Olivier Masset-Depasse’s second film is an intriguing effort which skirts over some rather important details but remains compelling nonetheless. The mother, Tania (Anne Coesens), is a former teacher and tries to exist under the radar with her son, Ivan (Alexandre Gontcharov). In the film’s opening prologue, we learn that Tania has fled Belarus but is trying to apply for residency in Belgium via the proper channels. Unfortunately, with her application rejected, Tania makes the decision that she and Ivan, then 6 years old, will stay and take the risks associated with living illegally in a country. The opportunities are too much to pass up for Tania in Belgium and after imbibing some liquid courage, Tania burns off her fingerprints and attempts to make her whereabouts untraceable.
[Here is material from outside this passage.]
defect's own relaxation in DD-RSH-CAM gained 0.03 eV at +2, 0.01 eV at +1 and 0.01 eV at 0.", "At a charge of +1 the defect can capture a hole from the valence-band top, which frees 0.30 eV. The atoms then move, by 1.7 amu^½ Å in mass-weighted distance, and give 0.10 eV to phonons, so the emission peaks at 0.21 eV. Of that relaxation, 0.05 eV is the correction for the cell's size, mostly for the ions' polarisation beyond it. The motion and its forces are only those within the cell. They relax too little within the cell for the phonons' energy to be told from noise, but by a classical estimate the band is 0.17 eV wide at half its height at 300 K. As it came, that energy is 14 meV, for a Huang–Rhys factor of 6.9, which is only for information. The two states' parabolas cross 0.11 eV up, which is the classical barrier to capture without light. Any error in DD-RSH-CAM's gap passes into these energies. This isn't the light of a transition within Ta's own d or f shells, which wasn't calculated. With so little relaxation the barrier can't be told from noise either. This hybrid's light, as it's calculated here, wasn't checked against measurement.", "Where Ta has a partly filled d or f shell, its levels are less sure, since its starting structures and spins come from semilocal functionals, and a hybrid too can misplace such a shell. No run was made at a negative charge, since the search stops where PBEsol shows no level of the defect's own for more electrons, so such a state isn't ruled out.", "The charge +1 is stable by only 0.05 eV, which is within this method's error, so it may not be stable at all."]}, "run_times": ["HSE06 single point, with a search for lower states, in our DFT code (50 atoms): 13 s on one H100.", "HSE06 relaxation, with a search for lower states, in our DFT code, 4 runs (50 atoms): 161 to 3,711 s each on 8 vCPUs (AMD EPYC, Intel Xeon).", "HSE06 band edges of the host in our DFT code (10 atoms): 12 s on 16 vCPUs (AMD EPYC).", "DD-RSH-CAM single point, with a search for lower states, in our DFT code, 2 runs (50 atoms): 219 to 344 s each on 8 vCPUs (AMD EPYC, Intel Xeon).", "DD-RSH-CAM relaxation, with a search for lower states, in our DFT code, 4 runs (50 atoms): 155 to 1,203 s each on 8 vCPUs (AMD EPYC, Intel Xeon).", "DD-RSH-CAM band edges of the host in our DFT code (10 atoms): 14 s on 16 vCPUs (AMD EPYC).", "HSE06 single point, with a search for lower states, in our DFT code (50 atoms): 177 s on 8 vCPUs (AMD EPYC).", "HSE06 single point of a reference in our DFT code, 2 runs (1 to 2 atoms): 13 to 16 s each on 8 vCPUs (AMD EPYC).", "r²SCAN+rVV10 single point, with a search for lower states, in our DFT code, 4 runs (50 atoms): 89 to 379 s each on 8 vCPUs (Intel Xeon).", "r²SCAN+rVV10 single point of a reference in our DFT code, 2 runs (1 to 2 atoms): 6 s each on 8 vCPUs (Intel Xeon).", "G₀W₀ of the host in our DFT code (10 atoms): 101 s on 16 vCPUs (Intel Xeon).", "G₀W₀ of a doped supercell in our DFT code (50 atoms): 133 s on 16 vCPUs (AMD EPYC)."]}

With her son now 13, we learn that Tania has a best friend, Zina (Olga Zhadanova), and a queasy friendship with the shady Novak (Tomasz Bialkowski), who routinely forges immigration papers for Tania in case she is asked to undergo a random police check. Out one day with Ivan, Tania is followed and stopped by authorities and when her papers are questioned, fear sets in and Tania’s actions find her arrested and sentenced to a facility holding women and children facing deportation.
It is clear to me that I may not have all of the information needed to understand all of the political statements Olivier Masset-Depasse is making with this film. However, his screenplay seems written in a vacuum. We never learn why Tania has fled Belarus or why any of the other prisoners are in the situation they are in. We are asked to believe and understand that going home is unfathomable. Tania does befriend and come to know a fellow prisoner, Aissa (Esse Lawson), who is something of a worldwide celebrity because of her plight. But so little time is given to the inmates surrounding Tania, that when events transpire with them, we are not as engaged in what occurs as we should be.
Anne Coesens gives an impassioned performance as Tania and her work here carries the film substantially. Ultimately, “Illégal” aims for importance and significance but while falling somewhat short of its likely intent, I recognize the effort though. Olivier Masset-Depasse is a Belgian filmmaker defending the immigrant and paints an unflattering and maybe even damning portrait of Belgian immigration law and policy.
The problem is that no matter how swept up in Tania’s story you may become, there is nothing here but a prefunctory context to analyze everything with. Had Masset-Depasse expanded his scope, “Illégal” could have been truly profound and galvanizing.